Tip 1: if you have give-aways, consider selling (lottery/drawing, sale-to-highest-bidder or just sales) & donating proceedings to event organization. They will love you (and believe me, that matters more than you think) and you get credit from the visitors, too: they like this! Plus, it's simply a good feeling to do something good :D
Tip 2: Organize little talks or demos at the booth. They won't attract huge numbers but they do give you a chance to interact real close with a few people and that's a big bonus! Subjects don't have to be about KDE - talk about what YOU know about, let the others on the booth do the same, and it's all good.

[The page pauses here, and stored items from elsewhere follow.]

Calculated properties

Task: estimate the DFT-PBEsol result for PbGa2O4 (space group Ama2).
Answer: energy of formation -1.73 eV/atom

Task: estimate the optB88-vdW result for GaAl3SbAs3 (space group Amm2) (remark: doubtful: it includes the strain energy of another functional's geometry).
Answer: energy of formation -0.42 eV/atom

Q: What does PET-OMat-S (machine-learned potential) give for PbTiTe3 (space group R3m) (remark: doubtful: it includes the strain energy of another functional's geometry)?
A: The energy of formation is -0.46 eV/atom.

Q: What does DFT-PBE give for Ta2WCN2 (space group Amm2)?
A: The energy of formation is -0.74 eV/atom.

Q: What does PW91 give for Sc5AlN6 (space group C2/m) (remark: doubtful: it includes the strain energy of another functional's geometry)?
A: The energy of formation is -1.80 eV/atom.

Task: estimate the SevenNet-0 (machine-learned potential) result for HfTi2Ni3Sn3 (space group Imm2).
Answer: energy of formation -0.56 eV/atom

Q: What does DFT-PBEsol give for TlTaS3 (space group Pnma)?
A: The energy of formation is -0.81 eV/atom.

Task: estimate the PET-MAD-S 1.6 (machine-learned potential) result for NaLaZn4P4 (space group P2/m).
Answer: energy of formation -0.75 eV/atom

Q: What does SevenNet-l3i5 (machine-learned potential) give for YRh5 (space group P6/mmm)?
A: The energy of formation is -0.31 eV/atom.

Task: estimate the DFT (LDA) result for GeSb2SeTe3 (space group R3m) (remark: doubtful: it includes the strain energy of another functional's geometry).
Answer: energy of formation -0.10 eV/atom

Q: What does DFT-PBEsol give for BaSr2Sn3O9 (space group P-3m1)?
A: The energy of formation is -2.13 eV/atom.

Q: What does PBE+D3(BJ) give for a two-dimensional (2D) nanosheet of TiPBr (space group Pmmn) (1L)?
A: The energy of formation is -0.95 eV/atom.

Q: What does PET-OMat-S+D3(BJ) (machine-learned potential) give for HfCl4 (space group P2/c)?
A: The energy of formation is -2.14 eV/atom.
When it is measured, the formation enthalpy is -991 kJ/mol.

Q: What does DFT-PBEsol give for MgInGaO4 (space group Imma) (remark: doubtful: it includes the strain energy of another functional's geometry)?
A: The energy of formation is -2.08 eV/atom.

Q: What does DFT-r2SCAN give for A15 Nb3Al (space group Pm-3n)?
A: The energy of formation is -0.23 eV/atom.
As measured, it has a formation enthalpy of -77 kJ/mol (powder, 298 K, Knudsen effusion vapour pressure).

Q: What does DFT (LDA) give for Ag2HgSiTe4 (space group I-42m)?
A: The energy of formation is -0.05 eV/atom.

Q: What does DFT-PBE give for LiNbO3-type LiTaO3?
A: The energy of formation is -2.73 eV/atom.
As measured, it has a formation enthalpy of -1419.2 kJ/mol (hexagonal, 298 K).

Task: estimate the PET-OMat-S+D3(BJ) (machine-learned potential) result for BiInTe3 (space group C2/m).
Answer: energy of formation -0.22 eV/atom

Task: estimate the SevenNet-0 (machine-learned potential) result for ZrReSi (space group P-62m).
Answer: energy of formation -0.76 eV/atom

Task: estimate the PET-OMat-S (machine-learned potential) result for Ba4Pd8PN3Sb4 (space group I4mm).
Answer: energy of formation -0.29 eV/atom

Task: estimate the DFT-PBEsol result for a sheet of Na2ReBr6.
Answer: energy of formation -0.98 eV/atom

Task: estimate the BLYP result for Be4Se3S (space group P-43m).
Answer: energy of formation -0.97 eV/atom

Task: estimate the DFT-PBE result for GaAl2P3 (space group P3m1).
Answer: energy of formation -0.56 eV/atom

Q: What does PET-OMat-S (machine-learned potential) give for HfTa2Si9C12 (space group P31m)?
A: The energy of formation is -0.09 eV/atom.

Tip 3: Promote your booth, what you do and the talks around the place! Go to the organization, tell them about what you plan (1 and 2?) and ask them if it is OK if you hang up a few posters. Then BRAND the frackin' place and make it look as KDE as you can! Include a poster with the talks your team gives, and include the location of the booth.
Tip 4: Connect with other projects. Like with the talks - it brings non-KDE people to our booth. Have some materials from other projects at your booth, that's perfectly cool. Be open and with others!